Document segment.
[Start of section]

7. Where the Court of Appeals determines that an indigent's appeal is
wholly frivolous, the motion of court-appointed counsel to withdraw as
counsel of record should be allowed, and the judgment of the trial court
should be affirmed.
Toney at syllabus.
{¶5} The only issue discussed by counsel relates to an oral motion to
withdraw a plea. Counsel questions whether such a motion can be raised after the
direct appeal has affirmed the conviction, but there is a limited remand to the trial
court solely for resentencing due to an error in imposing consecutive sentences
under R.C. 2929.14(C). A motion to withdraw a plea cannot be sustained by the trial
court after the case has been appealed and the conviction affirmed. State v.

[End of section]

Using the court opinion excerpt above, answer these questions in full sentences.
1. What should happen to the judgment of the trial court where the Court of Appeals determines that an indigent's appeal is wholly frivolous?
2. What does the only issue discussed by counsel relate to?
3. What error led to the limited remand for resentencing?

Raw data.
[Start of section]

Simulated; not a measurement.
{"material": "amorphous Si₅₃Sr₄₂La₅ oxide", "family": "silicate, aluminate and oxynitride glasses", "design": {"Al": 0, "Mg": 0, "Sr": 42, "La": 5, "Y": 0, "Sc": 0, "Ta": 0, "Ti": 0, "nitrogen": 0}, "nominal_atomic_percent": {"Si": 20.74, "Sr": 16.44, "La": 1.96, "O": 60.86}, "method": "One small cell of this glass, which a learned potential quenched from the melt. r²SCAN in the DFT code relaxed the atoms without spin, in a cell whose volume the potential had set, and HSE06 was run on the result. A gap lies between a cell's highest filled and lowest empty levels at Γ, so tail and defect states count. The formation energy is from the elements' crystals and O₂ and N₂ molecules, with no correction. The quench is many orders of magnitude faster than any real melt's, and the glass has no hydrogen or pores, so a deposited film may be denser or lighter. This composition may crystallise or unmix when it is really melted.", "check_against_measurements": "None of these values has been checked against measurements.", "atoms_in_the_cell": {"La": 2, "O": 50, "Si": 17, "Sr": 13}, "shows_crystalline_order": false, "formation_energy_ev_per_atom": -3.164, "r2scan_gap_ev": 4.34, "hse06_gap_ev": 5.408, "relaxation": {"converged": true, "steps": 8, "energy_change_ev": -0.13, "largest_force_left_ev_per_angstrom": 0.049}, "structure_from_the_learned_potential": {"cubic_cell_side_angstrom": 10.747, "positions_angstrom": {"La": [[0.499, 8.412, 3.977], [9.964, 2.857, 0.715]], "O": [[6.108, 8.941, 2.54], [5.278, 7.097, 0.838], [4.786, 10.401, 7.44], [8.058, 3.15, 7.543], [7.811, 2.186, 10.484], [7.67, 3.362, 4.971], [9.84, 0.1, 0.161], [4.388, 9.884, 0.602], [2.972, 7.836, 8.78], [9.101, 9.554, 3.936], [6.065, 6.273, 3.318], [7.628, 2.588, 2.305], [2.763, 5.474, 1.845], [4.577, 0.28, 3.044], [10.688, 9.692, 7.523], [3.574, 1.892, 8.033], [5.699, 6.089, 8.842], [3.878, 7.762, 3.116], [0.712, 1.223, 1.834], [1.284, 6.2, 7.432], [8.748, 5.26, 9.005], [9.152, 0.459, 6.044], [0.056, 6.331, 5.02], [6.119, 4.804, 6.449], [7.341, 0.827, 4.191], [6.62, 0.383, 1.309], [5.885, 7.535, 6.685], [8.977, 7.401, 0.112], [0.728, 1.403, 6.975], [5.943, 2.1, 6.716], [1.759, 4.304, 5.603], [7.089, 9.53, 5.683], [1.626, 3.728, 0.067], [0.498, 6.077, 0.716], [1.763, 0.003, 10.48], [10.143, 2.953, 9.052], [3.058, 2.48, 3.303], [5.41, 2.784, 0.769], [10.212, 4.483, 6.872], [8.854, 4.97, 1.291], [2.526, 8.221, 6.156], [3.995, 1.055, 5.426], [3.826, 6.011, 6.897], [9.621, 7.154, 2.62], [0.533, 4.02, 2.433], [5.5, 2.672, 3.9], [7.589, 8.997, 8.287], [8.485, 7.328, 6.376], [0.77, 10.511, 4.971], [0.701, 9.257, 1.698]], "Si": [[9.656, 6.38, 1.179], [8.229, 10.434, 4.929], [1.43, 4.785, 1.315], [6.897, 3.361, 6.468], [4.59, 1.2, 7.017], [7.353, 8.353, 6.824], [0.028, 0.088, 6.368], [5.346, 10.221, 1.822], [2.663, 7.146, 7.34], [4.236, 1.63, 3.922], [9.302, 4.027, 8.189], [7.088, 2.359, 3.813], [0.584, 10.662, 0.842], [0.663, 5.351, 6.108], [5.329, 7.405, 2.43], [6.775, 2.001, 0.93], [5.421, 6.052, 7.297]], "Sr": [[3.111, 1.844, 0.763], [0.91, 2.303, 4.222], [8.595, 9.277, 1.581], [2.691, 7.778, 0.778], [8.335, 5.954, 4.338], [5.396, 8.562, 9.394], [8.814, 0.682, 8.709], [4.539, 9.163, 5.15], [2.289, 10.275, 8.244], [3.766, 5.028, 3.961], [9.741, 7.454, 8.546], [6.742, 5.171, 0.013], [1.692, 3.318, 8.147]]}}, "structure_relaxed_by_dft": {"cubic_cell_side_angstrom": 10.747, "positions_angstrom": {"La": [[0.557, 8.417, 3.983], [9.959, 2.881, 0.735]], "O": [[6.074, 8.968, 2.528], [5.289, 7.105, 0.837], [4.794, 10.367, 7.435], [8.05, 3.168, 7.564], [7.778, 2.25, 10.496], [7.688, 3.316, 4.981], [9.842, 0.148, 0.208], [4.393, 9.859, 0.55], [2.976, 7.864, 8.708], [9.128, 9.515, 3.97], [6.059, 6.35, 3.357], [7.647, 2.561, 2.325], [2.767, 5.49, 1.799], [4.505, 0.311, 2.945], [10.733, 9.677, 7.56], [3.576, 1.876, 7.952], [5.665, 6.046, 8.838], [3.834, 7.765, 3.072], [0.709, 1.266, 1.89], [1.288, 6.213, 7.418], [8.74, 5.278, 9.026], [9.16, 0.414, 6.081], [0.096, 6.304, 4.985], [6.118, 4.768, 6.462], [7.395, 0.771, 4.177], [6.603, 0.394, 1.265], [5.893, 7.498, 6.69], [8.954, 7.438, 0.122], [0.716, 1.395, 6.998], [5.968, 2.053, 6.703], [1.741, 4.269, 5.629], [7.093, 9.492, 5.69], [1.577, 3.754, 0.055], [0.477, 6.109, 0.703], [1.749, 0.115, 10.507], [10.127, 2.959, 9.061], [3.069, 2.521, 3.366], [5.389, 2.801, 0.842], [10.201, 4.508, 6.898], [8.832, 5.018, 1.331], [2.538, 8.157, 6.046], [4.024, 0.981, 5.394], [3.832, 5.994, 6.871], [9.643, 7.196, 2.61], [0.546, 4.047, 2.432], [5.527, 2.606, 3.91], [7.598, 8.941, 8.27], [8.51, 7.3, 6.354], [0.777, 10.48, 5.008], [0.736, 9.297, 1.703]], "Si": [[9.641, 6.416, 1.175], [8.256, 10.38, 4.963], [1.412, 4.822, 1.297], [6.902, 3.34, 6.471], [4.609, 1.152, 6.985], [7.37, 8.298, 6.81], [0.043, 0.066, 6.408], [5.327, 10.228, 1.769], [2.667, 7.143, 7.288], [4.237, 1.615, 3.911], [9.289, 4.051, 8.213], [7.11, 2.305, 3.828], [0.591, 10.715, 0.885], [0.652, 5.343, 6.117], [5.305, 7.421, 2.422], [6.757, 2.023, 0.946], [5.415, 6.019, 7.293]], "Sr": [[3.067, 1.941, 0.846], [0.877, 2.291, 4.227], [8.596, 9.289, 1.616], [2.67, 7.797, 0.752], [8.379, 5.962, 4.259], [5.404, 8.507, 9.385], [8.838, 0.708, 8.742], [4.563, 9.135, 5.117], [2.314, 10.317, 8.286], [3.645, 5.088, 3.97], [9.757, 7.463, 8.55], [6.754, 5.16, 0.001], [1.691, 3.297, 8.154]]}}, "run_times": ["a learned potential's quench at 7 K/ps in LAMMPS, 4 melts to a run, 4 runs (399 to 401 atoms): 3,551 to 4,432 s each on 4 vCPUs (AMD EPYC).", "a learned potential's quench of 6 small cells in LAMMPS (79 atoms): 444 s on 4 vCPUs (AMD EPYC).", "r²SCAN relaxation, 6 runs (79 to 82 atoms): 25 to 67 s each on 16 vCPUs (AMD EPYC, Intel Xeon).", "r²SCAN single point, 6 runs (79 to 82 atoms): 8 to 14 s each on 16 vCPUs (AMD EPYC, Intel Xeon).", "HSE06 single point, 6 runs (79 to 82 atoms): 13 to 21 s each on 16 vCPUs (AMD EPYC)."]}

[End of section]

Solution for this exercise.
1. The judgment of the trial court should be affirmed.
2. The only issue discussed by counsel relates to an oral motion to withdraw a plea.
3. The limited remand was due to an error in imposing consecutive sentences under R.C. 2929.14(C).